CodePudding user response:
You can check whether a list item exists in the string using apply
:
import pandas as pd
obras = pd.DataFrame([['1','Agua de Buenos Aires'],['2', 'Sistenas de carreteras Jujuy'],['3','Reasentamiento en Entre Ríos'], ['4','Rutas en Córdoba']],columns = ['id', 'desc'])
list_ = ['Buenos Aires', 'Jujuy', 'Corrientes', 'Entre Ríos']
obras['localidad'] = obras['desc'].apply(lambda x: next(iter([i for i in list_ if i in x]), None))

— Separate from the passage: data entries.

Computed values

PET-MAD-S 1.6 (machine-learned potential) gives an isolated sheet of Mo1 S1 Te1 (in-plane εxx = εyy = -1.5%) a lowest optical phonon at the zone centre (negative if imaginary) of 157.5 cm⁻¹.

PBE+D3(BJ) predicts that MoSSe (space group P-6m2) has an electron effective mass of 0.65 m_e.

PET-OMAD-S+D3(BJ) (machine-learned potential) gives In3GaTe4 (space group Cm) a bulk modulus of 31 GPa.

optB88-vdW predicts that Cu1 O2 Sn1 (space group P4mm, No. 99) has a lowest optical phonon at the zone centre (negative if imaginary) of 153.7 cm⁻¹.

HSE03 predicts that Ca2 Ge1 O4 (space group P6_3mc, No. 186) has a calculated smallest direct gap of 4.228 eV.

PBE gives Co6 Dy1 Ge6 (space group P6/mmm, No. 191) a volume of 13.6 Å³/atom.

PET-OMat-S (machine-learned potential) gives Al1 Co1 (space group P4/nmm, No. 129) a formation energy of -0.26 eV/atom. In experiments on Al1 Co1 (CsCl type, Pm-3m), the formation enthalpy is -26.4 kcal/mol.

rSCAN predicts that Mg1 S3 Se2 Zn4 (space group R3m, No. 160) (ε_biax = -2.4% in the (0001) plane) has a hole mass (harmonic mean over directions) of 0.416 m_e.

PET-OMat-S (machine-learned potential) predicts that Al2 C4 Ti3 W3 (space group P-3m1, No. 164) has a bulk modulus of 200 GPa.

vdW-DF predicts that cubic CaMoO3 has a density of states within about 0.2 eV of the Fermi level of 0.394 states/eV per atom.

PBE gives Ag2 Co1 Cu5 (space group P3m1, No. 156) (ε_[1-100] = -0.75%, uniaxial) a lattice constant a of 2.665 Å, a lattice constant c of 17.41 Å, a density of 9.138 g/cm³, a mean distance to the nearest neighbour of 2.577 Å, a shortest distance from Co to its first shell of neighbours of 2.536 Å and a longest distance from Co to its first shell of neighbours of 2.780 Å.

GW (G0W0 from LDA) gives Al1 N1 (space group P6_3/mmc, No. 194) a calculated band gap of 6.52 eV. In experiments on Al1 N1 (2H, P63mc), the band gap is 6.2 eV (300 K).

PBE predicts that AuLi7O4 (space group R-3m) (at 8 GPa) has a calculated smallest direct gap of 3.061 eV.

optB88-vdW gives Pb2TiSnO6 (space group Pmm2) a calculated band gap of 1.90 eV.

PBE0 predicts that tetragonal MgH2 has a calculated smallest direct gap of 6.451 eV.

GFN1-xTB (tight binding) gives As1 Ga3 P2 (space group I-4m2, No. 119) a shear modulus (Hill average) of 34.25 GPa, a Young's modulus (Hill average) of 87.45 GPa, an elastic constant C11 of 116.5 GPa, an elastic constant C12 of 30.50 GPa, an elastic constant C13 of 48.77 GPa and an elastic constant C33 of 98.29 GPa.

GW (G0W0 from PBE) gives Mg1 O4 Zn3 (space group P3m1, No. 156) a calculated smallest direct gap of 2.648 eV. Measurements on Mg0.25Zn0.75O (alloy, wurtzite, P63mc) find a band gap of 3.8 eV (film, 300 K, optical absorption).

PBEsol predicts that an isolated sheet of Mo1 Re1 Se4 has a work function of 4.31 eV.

PBEsol predicts that Hf3 O8 Zr1 (space group P1, No. 1) (applied [010]–[001] shear of +3%) has a calculated band gap of 3.83 eV.

r²SCAN predicts that Cu2 Mg1 O4 Zn1 (space group Pmmm, No. 47) has a density of states within about 0.2 eV of the Fermi level of 0.347 states/eV per atom.

SevenNet-0 (machine-learned potential) gives Al1 La1 O4 Pb1 (space group I4mm, No. 107) a volume of 13.3 Å³/atom.

PET-OMat-S (machine-learned potential) gives Sr2TiNbO6 (space group P4/mmm) (+1.6% biaxial strain in the (110) plane, other dimensions held) an energy relative to the unstrained cell of 7.961 meV/atom and a mean in-plane stress, positive in tension of 5.905 GPa.

revPBE predicts that Hf1 N4 Nb3 (space group C2/c, No. 15) has a density of states within about 0.4 eV of the Fermi level of 0.307 states/eV per atom.

PBEsol predicts that Al2 Cu1 (space group I4/mmm, No. 139) (at a pressure of 6 GPa) (remark: without LO-TO splitting) has a highest zone-center phonon of 308 cm-1.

Note that -given the desired output- this only returns the first match in case of multiple matches.
id | desc | localidad | |
---|---|---|---|
0 | 1 | Agua de Buenos Aires | Buenos Aires |
1 | 2 | Sistenas de carreteras Jujuy | Jujuy |
2 | 3 | Reasentamiento en Entre Ríos | Entre Ríos |
3 | 4 | Rutas en Córdoba |
PS. don't use list
as a variable name as it is also a builtin python function.